Gluster can block the I/O until it can write the data to a new shard.
There is no reason
to return an error unless a real error happened.

Also the VMs mentioned here are using raw disks, not qcow2:

[snip]
            <target bus="scsi" dev="sda"/>
            <source
file="/rhev/data-center/mnt/glusterSD/ovirtst.mydomain.storage:_vmstore/81b97244-4b69-4d49-84c4-c822387adc6a/images/0a91c346-23a5-4432-8af7-ae0a28f9c208/2741af0b-27fe-4f7b-a8bc-8b34b9e31cb6">
                <seclabel model="dac" relabel="no" type="none"/>
            </source>
            <driver cache="none" error_policy="stop" io="threads"
name="qemu" type="raw"/>

[snip]

Note type="raw"

>  -  qemu will get an I/O error and we know what happens there.
> Later gluster manages to create the shard(s) , and the VM is unpaused.
>
> That's why the oVirt team made all gluster-based disks to be fully preallocated.

Yes, in my disk definition I used default proposed.
Possibly I only chose virito-scsi (see the sda name): I don't remember in 4.3.9 and red hat core os as os type if virtio would be the default one or not...

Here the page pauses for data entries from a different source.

Formula, Symmetry, Case, Functional, Remark, Energy to exchange two nearby atoms [eV]
triclinic CaGd4O7, "P-1, No. 2", "Ca_Gd + Gd_Ca antisite pair, charge: 0", r²SCAN, -, 0.05
Ba4In2Te2S5, P4/mbm, "Ba and In on each other's sites, charge: 0", r2SCAN+rVV10, -, 3.66
B-V2O5, C2/c, "O and V on each other's sites, charge: 0", r²SCAN, "ends as another defect, in which an exchanged atom lies far from the site that it was given", 4.21
rhombohedral Fe3AlC, "R-3m, No. 166", "Al_Fe + Fe_Al antisite pair, charge: 0", r²SCAN, -, 1.61
orthorhombic YPdGe, "Imm2, No. 44", "Ge_Pd + Pd_Ge antisite pair, charge: 0", r²SCAN, -, 1.44
CrB-type ZrSi, -, "Si_Zr + Zr_Si antisite pair, charge: 0", r²SCAN, -, 5.67
cubic TiW3, "Fm-3m, No. 225", "Ti_W + W_Ti antisite pair, charge: 0", r²SCAN, -, -0.18
monoclinic Ba2BiTaO6, -, "Bi_Ta + Ta_Bi antisite pair, charge: 0", r²SCAN, -, 0.82
L12 NbRh3, -, "Nb_Rh + Rh_Nb antisite pair, charge: 0", r²SCAN, -, 2.89
rhombohedral B4C, "R-3m, No. 166", "B_C + C_B antisite pair, charge: 0", r²SCAN, -, -0.79
tetragonal Pd4S, "P-42_1c, No. 114", "Pd_S + S_Pd antisite pair, charge: 0", r²SCAN, -, 2.58
monoclinic Te2O5, "P2_1, No. 4", "O_Te + Te_O antisite pair, charge: 0", r²SCAN, "ends as another defect, in which an exchanged atom lies far from the site that it was given", 6.73
tetragonal SrNi2As2, "I4/mmm, No. 139", "As_Ni + Ni_As antisite pair, charge: 0", r²SCAN, -, 3.57
orthorhombic Sr4Fe4O11, "Cmmm, No. 65", "Fe_Sr + Sr_Fe antisite pair, charge: 0", r2SCAN+U, -, 3.94
Al2AsP, P-4m2, "Al and As on each other's sites, charge: 0", r²SCAN, -, 4.98
Ba3CrO6, Cmc21, "Ba and Cr on each other's sites, charge: 0", r²SCAN, "ends as another defect, in which an exchanged atom lies far from the site that it was given", 4.03
CuAu-ordered Ga0.5Al0.5N, "P-4m2, No. 115", "Al_Ga + Ga_Al antisite pair, charge: 0", r²SCAN, -, 0.00
rhombohedral Ca2PdGa, "R3m, No. 160", "Ga_Pd + Pd_Ga antisite pair, charge: 0", r2SCAN+rVV10, -, 0.37
orthorhombic Cu2Au6Al, "Fmmm, No. 69", "Al_Cu + Cu_Al antisite pair, charge: 0", r²SCAN, -, 0.07
cubic Pb3SnTe4, "Pm-3m, No. 221", "Pb_Sn + Sn_Pb antisite pair, charge: 0", r2SCAN+rVV10, -, -0.02
Fe2TiO5, C2/c, "Fe and Ti on each other's sites, charge: 0", r2SCAN+U, -, 0.13
monoclinic Gd3BiO3, "C2/m, No. 12", "Bi_Gd + Gd_Bi antisite pair, charge: 0", r²SCAN, -, 5.20
trigonal MgAl2Si2, "P-3m1, No. 164", "Al_Mg + Mg_Al antisite pair, charge: 0", r²SCAN, -, 1.14
cubic Li3NbO4, "I-43m, No. 217", "Li_Nb + Nb_Li antisite pair, charge: 0", r²SCAN, -, 2.24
First-principles data

Task: estimate the r2SCAN+U result for Fe<sub>4</sub>B<sub>6</sub>O<sub>13</sub> in I-42m.
Answer: bulk modulus K 191 GPa

Q: What does r²SCAN give for hexagonal Ir6GdLaB4 in P6/mmm?
A: The bulk modulus K is 249 GPa.

Task: estimate the r²SCAN result for Pd2PbSn3 in R3m.
Answer: bulk modulus K 82 GPa

Q: What does r²SCAN give for Ni<sub>6</sub>Al<sub>3</sub>Si in R3m?
A: The bulk modulus K is 195 GPa.

Task: estimate the r2SCAN+rVV10 result for triclinic Sc2HgSe4 in P-1.
Answer: bulk modulus K 38 GPa

Q: What does r2SCAN+rVV10 give for cubic Ag<sub>2</sub>WO<sub>4</sub>?
A: The bulk modulus K is 91 GPa.

Task: estimate the GGA-PBE result for rutile VO<sub>2</sub>.
Answer: bulk modulus K 226 GPa
When VO2 (monoclinic M1, P21/c) is measured, the bulk modulus is 194 GPa (single crystal, 300 K, single-crystal XRD equation of state).

Task: estimate the r²SCAN result for Ni3Be in P4/mmm (no spin).
Answer: bulk modulus K 214 GPa

Task: estimate the r2SCAN+rVV10 result for TiF<sub>4</sub> in P2<sub>1</sub>/m (ISPIN = 1).
Answer: bulk modulus K 30 GPa

Task: estimate the r²SCAN result for Cs<sub>2</sub>Ga<sub>2</sub>Sn<sub>3</sub>O<sub>10</sub> in C2/m.
Answer: bulk modulus K 122 GPa

Q: What does r²SCAN give for SrEuCo<sub>4</sub>As<sub>4</sub> in Cmmm?
A: The bulk modulus K is 74 GPa.

Q: What does GGA-PBE give for perovskite HgTiO<sub>3</sub> in R-3c?
A: The bulk modulus K is 181 GPa.

Task: estimate the r2SCAN+rVV10 result for Rb<sub>2</sub>NaAu<sub>3</sub>Bi<sub>2</sub> in P2/m.
Answer: bulk modulus K 23 GPa

Task: estimate the r²SCAN result for Ti6SnBAs in P-6 (no spin).
Answer: bulk modulus K 143 GPa

Task: estimate the r2SCAN+U result for UBO<sub>4</sub> in I4<sub>1</sub>/amd.
Answer: bulk modulus K 230 GPa

Task: estimate the r²SCAN result for K<sub>2</sub>CmF<sub>6</sub> in Immm.
Answer: bulk modulus K 44 GPa

Task: estimate the r²SCAN result for LaAlSi in P-6m2.
Answer: bulk modulus K 80 GPa

Q: What does r²SCAN give for Fe<sub>8</sub>Ga<sub>2</sub>C in Cmmm?
A: The bulk modulus K is 154 GPa.

Q: What does r2SCAN+rVV10 give for Ge<sub>2</sub>SiO<sub>6</sub> in P4<sub>2</sub>/mnm?
A: The bulk modulus K is 278 GPa.

Q: What does r²SCAN give for ScMg<sub>5</sub>Au<sub>4</sub> in Pmn2<sub>1</sub>?
A: The bulk modulus K is 80 GPa.

Task: estimate the r²SCAN result for Pr<sub>2</sub>Lu<sub>3</sub>Au<sub>4</sub> in P6<sub>3</sub>/mcm.
Answer: bulk modulus K 63 GPa

Task: estimate the GGA-PBE result for Na<sub>5</sub>InO<sub>4</sub> in Pmmn.
Answer: bulk modulus K 49 GPa

Q: What does r2SCAN+rVV10 give for ZnCN2 in I-42d?
A: The bulk modulus K is 81 GPa.

Task: estimate the GGA-PBE result for Pt<sub>2</sub>Ga in Pnma.
Answer: bulk modulus K 196 GPa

Q: What does r2SCAN give for Sc2Mn3Al [#5]?
A: The magnetization M is 0.00 μB per atom.

Q: What does r2SCAN give for MnNiIr2 [I-4m2]?
A: The magnetization M is 0.00 μB per atom.

Q: What does r²SCAN+rVV10 give for Cs3Ce3ThTe8 [#166]?
A: The magnetization M is 0.20 μB per atom.

Task: estimate the r2SCAN result for CrRh4Zn3 [P4/mmm].
Answer: magnetization M 0.00 μB per atom

Q: What does r²SCAN+rVV10 give for C12H12CuN4O4 [C2/c]?
A: The magnetization M is 0.03 μB per atom.

Q: What does r2SCAN give for Sc2VInC [#123]?
A: The magnetization M is 0.37 μB per atom.

Task: estimate the r2SCAN result for Rh3PdPt12 [#123].
Answer: magnetization M 0.49 μB per atom

Q: What does r2SCAN give for MnFe2NiN [#123]?
A: The magnetization M is 1.95 μB per atom.

Q: What does r2SCAN give for Cr3FeCo4 [#139]?
A: The magnetization M is 0.00 μB per atom.

Task: estimate the r2SCAN result for Cu3CrTe3S [#160].
Answer: magnetization M 0.00 μB per atom

Task: estimate the r²SCAN+U result for CuMo3O10·H2O [Pnma].
Answer: magnetization M 0.00 μB per atom

Q: What does r2SCAN give for UPtGe [#44]?
A: The magnetization M is 0.00 μB per atom.

Q: What does r2SCAN give for FeRhIr [#156]?
A: The magnetization M is 0.00 μB per atom.

Task: estimate the r²SCAN+U result for ZnCrPuO6 [#163].
Answer: magnetization M 0.44 μB per atom

Task: estimate the r²SCAN+U result for CoF3 [#21].
Answer: magnetization M 0.00 μB per atom

Task: estimate the r²SCAN+U+rVV10 result for Rb2HgMnBr6 [C2/m].
Answer: magnetization M 0.00 μB per atom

Computed values

compound; method; remark; valence band step from the substrate to the film [eV]; conduction band step from the substrate to the film [eV]
Al2O3 (01-12) [R-3c] on top of SrMoO4 (101) [I4_1/a]; r2SCAN+rVV10 with HSE06 band edges; -; 0.903; 3.92
InN (11-20) [P6_3mc] on top of MnO2 (110) [P4_2/mnm]; r2SCAN+rVV10 with HSE06 band edges; -; 0.473; -0.618
Fm-3m Cs2ZrCl6(100) on R-3m MgCN2(11-20); r2SCAN+rVV10 with HSE06 band edges; -; -1.51; -1.61
Zn2SnO4 (010) [Imma] [spinel (110)] on top of HoNiSb (110) [F-43m], lattice match 3; r2SCAN+rVV10 with HSE06 band edges; 4f levels left out; -2.47; -0.0683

Q: What does rev-vdW-DF2 give for clean TiC(100) with adsorbed SiH₄ (0.82 intact molecules per nm²) (remark: at best metastable, as a reacted form is lower in r2SCAN+rVV10)?
A: The shortest bond from adsorbate Si to surface C is 1.86 angstrom.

Simulation summary

Formula; Case; Method; Remark; Result
amorphous SiO2 with 4.1×10¹⁴ OH/cm²; reaction O-H* + Ru(EtCp)(NC4H4) → O-Ru(NC4H4)* + EtCpH (Ru(EtCp)(NC4H4) = (ethylcyclopentadienyl)(pyrrolyl)ruthenium), cell footprint 1.45 nm², gas pressure set to 10 Pa; transition-state theory on rev-vdW-DF2//r²SCAN+rVV10; "this method missed its lab check on sticking probabilities; a lower path may exist; one patch of a glass that a learned potential made; the adsorbed and transition states count from slightly different forms of the surface; the reference surface relaxed to a lower form; the slab has a lower form; with estimated vibrations"; log10 of the rate constant from the adsorbed state in s⁻¹ at 250 °C -5.0
amorphous Si3N4 with 4.3×10¹⁴ cm⁻² NH2 and 4.3×10¹⁴ cm⁻² NH; "reaction [C2H3O2]* + MoF6 → F* + [C2H3O2]MoF5 at a full inhibitor layer of acetic acid (bound by AcOH + NH2* → C2H3O2* + NH3; 4.3 per nm²), less one molecule per cell,, cell footprint 1.16 nm², gas pressure set to 10 Pa"; transition-state theory on rev-vdW-DF2//r²SCAN+rVV10; "not checked against measurements; a higher saddle may lie on the way; an unconfirmed saddle; its edge-sharing tetrahedra may be unusually reactive; one patch of a glass that a learned potential made; the slab has a lower form; with estimated vibrations"; log10 of the rate constant from the adsorbed state in s⁻¹ at 400 °C 3.4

Gluster disks are thin (raw-sparse) by default just like any other
file based storage.

If this theory was correct, this would fail consistently on gluster:

1. create raw sparse image

    truncate -s 100g /rhev/data-center/mnt/glusterSD/server:_path/test

2. Fill image quickly with data

    dd if=/dev/zero bs=1M | tr "\0" "U" | dd
of=/rhev/data-center/mnt/glusterSD/server:_path/test bs=1M count=12800
iflag=fullblock oflag=direct conv=notrunc

According to your theory gluster will fail to allocate shards fast
enough and fail the I/O.

Nir

I can also try the commands above, just to see the behavior, and report here.
As soon as I can connect to the system

Gianluca